H.R. 2216 -- Rep. John Abney Culberson’s (R-Texas) Military Construction and Veterans Affairs, and Related Agencies Appropriations bill proposes fiscal 2014 funding levels for military construction for the Army, Navy and Marine Corps, and Air Force (military departments), U.S. Department of Defense, the Army, and Air National Guard as well as the Army, Navy, and Air Force reserves. The bill cleared the House June 4 (H. Rpt. 113-090) and is undergoing Senate Appropriations Committee review. As explained in Title I of the House report, there would be $9.954 billion appropriated to the U.S. Department of Defense for military construction in FY'14, down from the $11.011 billion that President Obama (D) requested earlier this year and a decrease of approximately $645 from the FY’13 enacted level.

 

Transportation Appropriations Bill (number not assigned) -- The House Appropriations Committee’s Transportation, Housing and Urban Development, and Related Agencies Subcommittee last week approved the fiscal 2014 Transportation, Housing, and Urban Development spending bill.

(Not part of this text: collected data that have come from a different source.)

Simulation summary

[PBEsol] Hf2O (space group P-3m1): net magnetic moment μ = 0.00 Bohr magnetons per atom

Ga5P3Te3 (Pmm2, #25); HSE06; calculated direct band gap 0.50 eV
copper barium tin sulfide (BaCu2SnS4) (P3121, #152); r2SCANh; calculated direct band gap 1.55 eV; calculated energy gap including spin-orbit interaction 1.52 eV; mass per unit volume 4.58 g/cc; formation energy with respect to competing phases -36 meV per atom; vs expt.: band gap = 1.88 eV (UV-vis diffuse reflectance); BaCu2SnS4 (trigonal, P31): density = 4.532 g/cm³ (directly measured density)
low-pressure magnesium boron nitride; r2SCAN0; calculated direct band gap 3.56 eV; mass per unit volume 2.44 g/cc; formation energy with respect to competing phases 25 meV per atom; vs expt.: density = 2.39 g/cm³ (hexagonal, Mg3BN3(I), low-pressure phase)
K3SbS3 (P213); HSE06; calculated direct band gap 3.65 eV; calculated energy gap including spin-orbit interaction 3.51 eV
Mg3ZnTe4 (P-43m, #215); HSE06; calculated direct band gap 2.82 eV; calculated energy gap including spin-orbit interaction 2.53 eV
Ca3BN3 (P4/mmm, #123); HSE06; calculated direct band gap 1.36 eV
Ba4Ag4Si2Te9 (Pbam); HSE06; calculated direct band gap 1.39 eV; calculated energy gap including spin-orbit interaction 0.95 eV
Cu2InAlTe4 (I-4, #82); HSE06; calculated direct band gap 1.55 eV; calculated energy gap including spin-orbit interaction 1.31 eV
Ba3P6O6N8 (P-3, #147); HSE06; calculated direct band gap 6.19 eV
MgZnSi2P4 (I-4, #82); HSE06; calculated direct band gap 1.99 eV
MgHgSe2 (P-4m2, #115); r2SCAN+rVV10; calculated direct band gap 1.03 eV
ZrVO4 (P2/c); HSE06; calculated direct band gap 3.00 eV; mass per unit volume 5.55 g/cc; formation energy with respect to competing phases 15 meV per atom
sodium lanthanum titanate (NaLaTi2O6) (Pmn21, #31); HSE06; calculated direct band gap 3.78 eV; calculated energy gap including spin-orbit interaction 3.72 eV; mass per unit volume 5.13 g/cc; formation energy with respect to competing phases 25 meV per atom
calcite-type ferric borate; HSE06; calculated direct band gap 3.69 eV
HfP4O12 (Pbcn, #60); HSE06; calculated direct band gap 7.18 eV
TiW2O8 (P-3m1, #164); HSE06; calculated direct band gap 3.99 eV
PbW2O8 (P2/c); HSE06; calculated direct band gap 3.10 eV; calculated energy gap including spin-orbit interaction 3.01 eV; mass per unit volume 8.16 g/cc; formation energy with respect to competing phases 125 meV per atom
MnWO4 (P2/c); r2SCAN+U+rVV10; calculated direct band gap 2.59 eV; calculated energy gap including spin-orbit interaction 2.47 eV
Cu2ZnGeTe2S2 (P1); HSE06; calculated direct band gap 1.20 eV; calculated energy gap including spin-orbit interaction 1.07 eV
SnNbO4 (C2/c, #15); HSE06; calculated direct band gap 2.71 eV; calculated energy gap including spin-orbit interaction 2.41 eV
Ra3Bi2O8 (R-3m, #166); HSE06; calculated direct band gap 2.74 eV
In7Te10 (R32, #155); HSE06; calculated direct band gap 1.73 eV; calculated energy gap including spin-orbit interaction 1.56 eV
Li2SrP2 (I4/mmm, #139); HSE06; calculated direct band gap 1.38 eV; calculated energy gap including spin-orbit interaction 0.61 eV
Ga2SiS (I-42d); r2SCAN+rVV10; calculated direct band gap 1.88 eV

Calculated properties

rev-vdW-DF2 predicts that CsRbO (space group R-3m) has an E_form of -1.1 eV/atom.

Task: estimate the DFT (r2SCAN) result for Ag₄In₄LaZn₄ [I4/mcm, No. 140].
Answer: mass density 8.21 g cm⁻³, crystal binding energy relative to isolated atoms 2.56 eV atom⁻¹ and density of states at the Fermi level 0.26 per eV per atom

## Sn6Ge5Si in P3m1, neutral Ge vacancy (site 2 of 5), 36-atom cell, from the pure elements
HSE06 hybrid DFT results
remark: doubtful: it includes the strain energy of another functional's geometry
formation energy: 0.64 eV

## NaMg2InSe4 in I-42m, (100)-oriented surface, 9.4 Å thick film
r2SCAN+D3(BJ) results
surface energy: 0.75 J/m²

## NiTa2O6 in P42/mnm, Ca substituting for Ta, 1 in 8
r2SCAN meta-GGA results
remark: doubtful
substitution energy: 5.98 eV

## ordered CaSe0.25Te0.75 in Cmmm, iodine substituting for selenium (ISe), 1 in every 4 substituted
SCAN+rVV10 results
remark: doubtful: it includes the strain energy of another functional's geometry
substitution energy: 1.48 eV

## Bi2InSe4Cl in C2/m
DFT (PBEsol) results
lattice constant a: 12.78 Å
lattice constant b: 4.040 Å
lattice constant c: 8.755 Å

## Ba2SrAg in Pnma
r2SCAN+rVV10 results
formation energy: -0.11 eV per atom

## AgZnPO4 in I-4
SevenNet-0 (machine-learned potential) results
remark: without LO-TO splitting
highest zone-center phonon frequency: 953 cm⁻¹

## Sc4ZrPd5 in P4/mmm, (110)-oriented surface, 6.8 Å thick film
HSE06 hybrid DFT results
remark: doubtful: it includes the strain energy of another functional's geometry
surface energy: 1.23 J/m²

## Hf8Sn in I4/mmm, (100) surface, 9.5 Å film
vdW-DF-C09 results
work function: 3.10 eV

## Na2ScSbS4 in P2/m
DFT (PBEsol) results
shear modulus (Hill average): 31.81 GPa
Young's modulus (Hill average): 78.94 GPa
Poisson's ratio (Hill average): 0.241
longitudinal speed of sound in a polycrystal: 5.266 km/s
transverse speed of sound in a polycrystal: 3.078 km/s
elastic Debye temperature: 367.9 K

## MnS2 in R-3m, two-dimensional crystal, 2L
HSE06 hybrid DFT results
ionization potential: 5.98 eV

## BaCu2In in R-3m, (11-20)-oriented surface, 6.7 Å thick film
r2SCAN meta-GGA results
surface energy: 0.82 J/m²

## HfGaAl in P4/nmm, (001)-oriented surface, 7.0 Å thick film
DFT (PBEsol) results
work function: 4.18 eV

## BaLaSi2 in Cmcm, (100)-oriented surface, 4.6 Å thick film
r2SCAN+rVV10 results
work function: 2.90 eV

## Ge6Si5C3 in Cm, neutral Si vacancy (site 5 of 5), 28-atom cell
r2SCAN meta-GGA results
density of states within about 0.4 eV of the Fermi level: 0.120 states/eV per atom

## Fe3CoSn4 in Im-3m
SevenNet-0 (machine-learned potential) results
remark: not the ground state
formation energy: 0.24 eV per atom

## Ca2RhNiGe2 in P-4m2, neutral Ca vacancy, 24-atom cell
r2SCAN meta-GGA results
density of states within about 0.4 eV of the Fermi level: 0.730 states/eV per atom

## PtCo3Al4 in Im-3m
rVV10 results
volume: 12.7 Å³ per atom

## CrPt3 in P63/mmc, (0001) surface, 6.7 Å film
r2SCAN meta-GGA results
work function: 5.30 eV

## ScZr2Au6 in C2/m
BEEF-vdW results
density of states within about 0.4 eV of the Fermi level: 0.483 states/eV per atom

## ordered GeS0.25Se0.75 in P2_1
rVV10 results
calculated widest gap near the Fermi level: 0.983 eV
calculated gap between filled and empty levels: 0.983 eV
lab value: GeS0.25Se0.75 (alloy, Pnma): band gap = 1.27 eV (nanostructure, diffuse reflectance)

## RhCu3Al6 in P3m1, (11-20)-oriented surface, 6.2 Å thick film
DFT (PBEsol) results
remark: doubtful
density of states within about 0.2 eV of the Fermi level: 0.364 states/eV per atom

## In2GaPSb2 in P3m1
r2SCAN meta-GGA results
formation energy: -0.24 eV per atom

## MgYAu2 in Fm-3m, In substituting for Mg, 1 in 8
MN15-L results
density of states within about 0.4 eV of the Fermi level: 0.536 states/eV per atom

First-principles data

ordered Ta₀.₅Nb₀.₅Sb(010) slab (Imm2, no. 44), 7.4 Å thick film | PBE | electron work function 4.5 eV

## amorphous silicon oxycarbide with 9% C and no H (modelled as Si42C10O64), one H2 molecule, at one cell's bottleneck, in a ring of 7 Si and 7 O atoms, centred 2.3 Å from the nearest atom of the undisturbed glass, closest contact H to O 2.21 Å, at the transition state
r2SCAN+rVV10 results
remark: the glass is a bond-switching model
harmonic wavenumber of the guest with the glass held still (highest mode): 4430 cm-1
harmonic wavenumber of the guest with the glass held still (2nd highest mode): 650 cm-1
harmonic wavenumber of the guest with the glass held still (3rd highest mode): 480 cm-1
harmonic wavenumber of the guest with the glass held still (4th highest mode): 430 cm-1
harmonic wavenumber of the guest with the glass held still (5th highest mode): 330 cm-1

## the gas-phase dissociative electron attachment e⁻ + C2F5CH=CH2 → CF3CF2CHCH⁻ + H, parent molecule: 3,3,4,4,4-pentafluoro-1-butene
PBE0-D3(BJ)//ωB97X-D3(BJ) results
remark: not checked against measurements
thermochemical threshold energy at 0 K: 3.04 eV

## the reaction SiH2Br* → SiH2* + Br* on Mo/Si-terminated tetragonal MoSi2(110)
RPBE//rev-vdW-DF2 results
remark: not checked against measurements
reaction energy (each species adsorbed separately): -0.47 eV

## wz-GaN:Zn,Mo with 6.25% Zn and 2.08% Mo as percentages of all cation sites, stress-free, one quasi-random Ga44Zn3MoN48 cell
DFT (PBEsol) results
remark: the same calculation in r2SCAN+rVV10 missed its lab check
optical permittivity perpendicular to c: 6.23
optical permittivity along c: 6.54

Simulation summary

| Crystal | Space group | Functional | Remark | Mixing enthalpy with respect to P4/mmm NiFe and P4/mmm NiMn [meV per atom] |
|---|---|---|---|---|
| Ni4MnFe3 | I4/mmm | mBEEF | doubtful: it includes the strain energy of another functional's geometry | 72.23 |
| Ni2MnFe | P4/mmm | DFT-PBEsol | doubtful: the cell and its end members may not have kept one structure | 19.90 |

Q: What does GGA-PBEsol give for Co at the fcc Cu Σ13 (431)[1̄11] symmetric tilt boundary (one solute atom per 0.98 nm²) (remark: the same calculation in r2SCAN missed its lab check)?
A: The E_seg at the most favorable segregation site, relative to a substitutional site in bulk Cu (negative if bound) is 0.14 eV.

Q: What does r²SCAN give for Sn segregant at the coincidence interface between Cu(111) and β-Si₃N₄(0001) (one solute atom per 0.50 nm², matched at 9:1 surface cells, rotated by 0°, Si3N4 strained by -0.3% and -0.3%) (remark: not checked against measurements; an idealized interface, with no sites tried inside the Si3N4)?
A: The E_seg at the most favorable segregation site, relative to a substitutional site in bulk Cu (negative if bound) is -0.43 eV.

Q: What does r²SCAN give for interfacial S in the Cu(111)/N-TiN(111) coincidence interface (N-terminated TiN) (most stable interstitial site, one solute atom per 0.66 nm², matched at 4:3 surface cells, rotated by 30°, TiN strained by -2.4% and -2.4%) (remark: not checked against measurements; an idealized interface, with no sites tried inside the TiN)?
A: The solute segregation energy, referenced to a substitutional site in bulk Cu (negative values favour segregation) is 1.58 eV.

Task: estimate the GGA-PBEsol result for palladium at the coincidence-lattice interface of copper (111) with the nitrogen-terminated (0001) face of WC-type TaN (one solute atom per 0.66 nm², matched at 4:3 surface cells, rotated by 30°, TaN strained by -0.6% and -0.6%) (remark: not checked against measurements; an idealized interface, with no sites tried inside the TaN).
Answer: E_seg at the most favorable segregation site, relative to a substitutional site in bulk Cu (negative if bound) -0.03 eV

1. Fe₄B₆O₁₃ (space group I4̄2m, tetragonal): r²SCAN+U modulus of elasticity in shear 76 GPa, modulus of elasticity 202 GPa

Associated General Contractors of America reported that the bill “funds the federal highway and transit programs at MAP-21 [Moving Ahead for Progress in the 21st Century] levels. In total, the bill provides over $40 billion for the highway program and $10 billion for the transit program.” Update: The full House Appropriations Committee yesterday approved the bill, but details were not accessible at press time.